_Exercise directions_. According to the sch_teql patch email below, which four functions can modify the master->slaves list concurrently without holding any list lock or RCU protection?

_Extract provided_.
----------------
From: Jamal Hadi Salim <jhs@mojatatu.com>
To: netdev@vger.kernel.org
Cc: davem@davemloft.net, edumazet@google.com, kuba@kernel.org,
pabeni@redhat.com, horms@kernel.org, victor@mojatatu.com,
andrew+netdev@lunn.ch, zdi-disclosures@trendmicro.com,
security@kernel.org, stable@vger.kernel.org,
Jamal Hadi Salim <jhs@mojatatu.com>
Subject: [PATCH net 1/1] net/sched: sch_teql: Introduce slaves_lock to avoid race condition and UAF
Date: Tue, 23 Jun 2026 14:42:47 -0400 [thread overview]
Message-ID: <20260623184247.508956-1-jhs@mojatatu.com> (raw)
The teql master->slaves singly linked list is not protected against multiple
writes. It can be mod'ed concurently from teql_master_xmit(), teql_dequeue(),
teql_init() and teql_destroy() without holding any list lock or RCU protection.
zdi-disclosures@trendmicro.com has demonstrated that the qdisc is freed
after an RCU grace period, but teql_master_xmit() running on another
CPU can still hold a stale pointer into the list, resulting in a
slab-use-after-free:
BUG: KASAN: slab-use-after-free in teql_destroy+0x3ca/0x440 linux/net/sched/sch_teql.c:142
Read of size 8 at addr ffff88802923aa80 by task ip/10024
CPU: 1 UID: 0 PID: 10024 Comm: ip Not tainted 7.1.0-rc5 #1 PREEMPT(lazy)
----------------
_Material shown_.
{"compound": "CdPb3Se2Te2", "space_group": "R3m", "system": "using the Hg3CdSe2Te2 cell parameters", "method": "HSE06", "theoretical E_g [eV]": 0.44}
{"compound": "Mg2CaBN3", "space_group": "P63/mmc", "system": "-0.5% biaxial strain in the (0001) plane", "method": "PBEsol", "density of states within about 0.4 eV of the Fermi energy [states/eV per atom]": 0.202, "energy relative to the unstrained structure [meV/atom]": 0.408, "average of the two in-plane principal stresses (tension taken as positive) [GPa]": -0.948}
{"compound": "IrPt2V3", "space_group": "C2/m", "method": "PBEsol", "frequency of the lowest Γ-point optical mode (negative values denote imaginary frequencies) [cm⁻¹]": 92.48}
{"compound": "Ga2O4Zn", "space_group": "Imma", "measured": "Ga2O4Zn (Fd-3m): Young's modulus 227 GPa (polycrystal)", "method": "HISS", "Hill-averaged shear modulus G_H [GPa]": 97.54, "E_Hill [GPa]": 255.4, "Poisson's ratio (Voigt–Reuss–Hill average)": 0.309, "isotropic aggregate V_P [km s⁻¹]": 7.476, "S-wave velocity of the polycrystalline material [km s⁻¹]": 3.927, "Debye characteristic temperature from elastic data [K]": 605.2}
{"compound": "AuCuIn2Te4", "space_group": "I-42m", "system": "on the lattice of AgCuIn2Te4", "method": "PET-OMat-S (machine-learned potential)", "remark": "without LO-TO splitting", "maximum zone-center phonon frequency (no LO-TO splitting) [cm⁻¹]": 160}
{"compound": "Sc3HfSn2N2", "space_group": "P3m1", "method": "MS2", "formation enthalpy [eV/atom]": -1.33}
{"compound": "Au3SnSr2", "space_group": "R-3m", "method": "PET-OMat-S (machine-learned potential)", "frequency of the lowest Γ-point optical mode (negative values denote imaginary frequencies) [cm⁻¹]": 17.50}
{"compound": "HgSe3Te2Zn4", "space_group": "Imm2", "method": "r²SCAN", "density [g cm⁻³]": 6.037, "avg. NN distance r_NN [Å]": 2.533, "lattice parameter a [Å]": 4.190, "lattice constant b [Å]": 4.208, "c-axis length [Å]": 29.77, "average distance from the Hg site to its 4 nearest neighbors [Å]": 2.734}
{"compound": "BiK2S2Se2Y", "space_group": "P2/m", "method": "PET-OMat-S (machine-learned potential)", "mixing energy relative to K2YBiS4 and K2YBiSe4 in the P2/m structure [meV/atom]": 4.928}
{"compound": "InPtZr", "space_group": "F-43m", "method": "LDA", "remark": "without LO-TO splitting", "maximum zone-center phonon frequency (no LO-TO splitting) [cm⁻¹]": 182}
{"compound": "AlAu3Ga2Se6", "space_group": "C2/m", "method": "HSEsol", "remark": "doubtful: it includes the strain energy of another functional's geometry", "mixing energy relative to AuAlSe2 and AuGaSe2 in the R-3m structure [meV/atom]": 0.390}
{"compound": "AuPt6Sb", "space_group": "Fm-3m", "method": "vdW-DF-C09", "frequency of the lowest Γ-point optical mode (negative values denote imaginary frequencies) [cm⁻¹]": 31.91}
----------------
_Completed task_. teql_master_xmit(), teql_dequeue(), teql_init() and teql_destroy()